Mr Jennings also offered his listeners some tips on how they could start to reduce their water use. Among his top pieces of advice is to get a water butt for the garden that can fill up over the wetter, winter months and then provide water to prevent a huge spike in demand during the summer.
Labour MP for Pontypridd Alex Davies-Jones, who co-chairs the All-Party Parliamentary Group on Water, also announced her support of the Save Our Streams campaign. She added that she understands the complexity of the issue, with many communities having to deal with flooding at certain times of the year while being told to save water.

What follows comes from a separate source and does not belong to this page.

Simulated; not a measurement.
{"title": "Further dissociation, on bare α-Al₂O₃(0001): first HfCl₄ dissociates at its bond to Cl; and in this step the fragment gives Cl to the face", "sort": "further dissociation", "process": "Steps of this sort occur in chemical vapour and atomic layer deposition. These molecules and this surface are one of many combinations that were calculated for comparison, and need not be a working process.", "equation": "HfCl₃* → HfCl₂* + Cl*", "notation": "A star marks what is bound to the surface.", "surface": "bare α-Al₂O₃(0001), carrying the product of HfCl₄ → HfCl₃* + Cl*. Its Hf atom is bonded to three O of the face's own", "molecules": ["HfCl₄, hafnium tetrachloride"], "series": [{"series": "on several surfaces: first HfCl₄ dissociates at its bond to Cl; and in this step the fragment gives Cl to the face", "what_changes": "the surface", "here": "bare α-Al₂O₃(0001)"}, {"series": "on bare α-Al₂O₃(0001): first MCl₄ dissociates at its bond to Cl; and in this step the fragment gives Cl to the face", "what_changes": "the central atom M", "here": "Hf"}, {"series": "on bare α-Al₂O₃(0001): first HfL₄ dissociates at its bond to L; and in this step the fragment gives L to the face", "what_changes": "the ligand L", "here": "Cl"}, {"series": "on bare α-Al₂O₃(0001): HfCl₄ loses one Cl after another, the first as it arrives from the gas", "what_changes": "the number of ligands already lost", "here": 1}], "method": {"slab": "The slab was cut from the bulk crystal, with 4 Al–O₃–Al layers, of which the lowest is held. Its back is bare and relaxed. The cell has r²SCAN+rVV10's own lattice constants. For this record DFT relaxed all but the 35 held atoms of the slab's 145 (Al₅₆HfO₈₄Cl₄), in a periodic cell of 12.58 by 12.58 Å at 120° (1.37 nm²) that is 22.5 Å high.", "dft": "Plane-wave PAW DFT in our DFT code, with a cutoff of 540 eV (around which the plane waves fade out), the Γ point alone, Gaussian smearing of 0.01 eV and a dipole correction. Structures were converged on r²SCAN+rVV10's own forces, to 0.03 eV/Å unless a doubt says otherwise, by our optimiser, in which a learned potential only chooses the next point. Each energy is then a single point with a search for lower electronic states, magnetic ones included. The values in HSE06-D3(BJ), rev-vdW-DF2, RPBE and ωB97M-V are such single points on r²SCAN+rVV10's structures, and not those methods' own minima or saddles. RPBE has no dispersion term, so can put a state that dispersion binds, as it does a large adsorbed molecule, far too high.", "search": "Paths were searched with the potential PET-MAD (PET-MAD-S 1.6, learned from r²SCAN without spin), with D3(BJ) added. From 9 choices of reacting atoms it relaxed 194 poses with the bonds half made, tried to climb from 26 of them to saddles, and drove the bonds from 20 other starts, and found 34 paths, repeats included. The choices were of these sorts: towards an Al atom bonded to one Cl and three O, with the Hf brought to an O atom bonded to three Al; towards an Al atom bonded to one Cl and three O; towards an Al atom bonded to three O, with the Hf brought to an O atom bonded to three Al; towards an Al atom bonded to three O. A second learned potential made 139 further searches for saddles. The path that is given began as the second potential's proposal. 4 of the lowest paths were then tried in DFT. The record gives one that runs downhill from the gas if there is one, and otherwise the lowest, preferring those without side reactions. Each saddle has a negative curvature in DFT, and was followed down on both sides. A lower path, or another reaction altogether, may exist.", "zero_point_terms": "They are harmonic, from the vibrations of 16 atoms at and around the reacting bonds, with all the others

“Getting that education and understanding to people of exactly why this is happening is important. Just because we have an abundance of storm and flooding water does not mean that we have an infinite resource of clean drinking water for people to use,” Ms Davies-Jones added.
She is particularly supportive of schemes that make better use of grey water in homes, as well as the use of sustainable urban drainage systems (SUDS), which have been implemented to great effect in other parts of the world.
Earlier this month, we revealed how water companies are increasingly turning to technology to help them fix issues within the country’s water infrastructure and reduce leakage as much as possible.
For example, United Utilities is installing sensors throughout its pipe network to detect leaks, while Yorkshire Water is piloting a smart water network in its area. This involves using pressure loggers, acoustic loggers and flow meters to help the company detect leaks and fix them more quickly.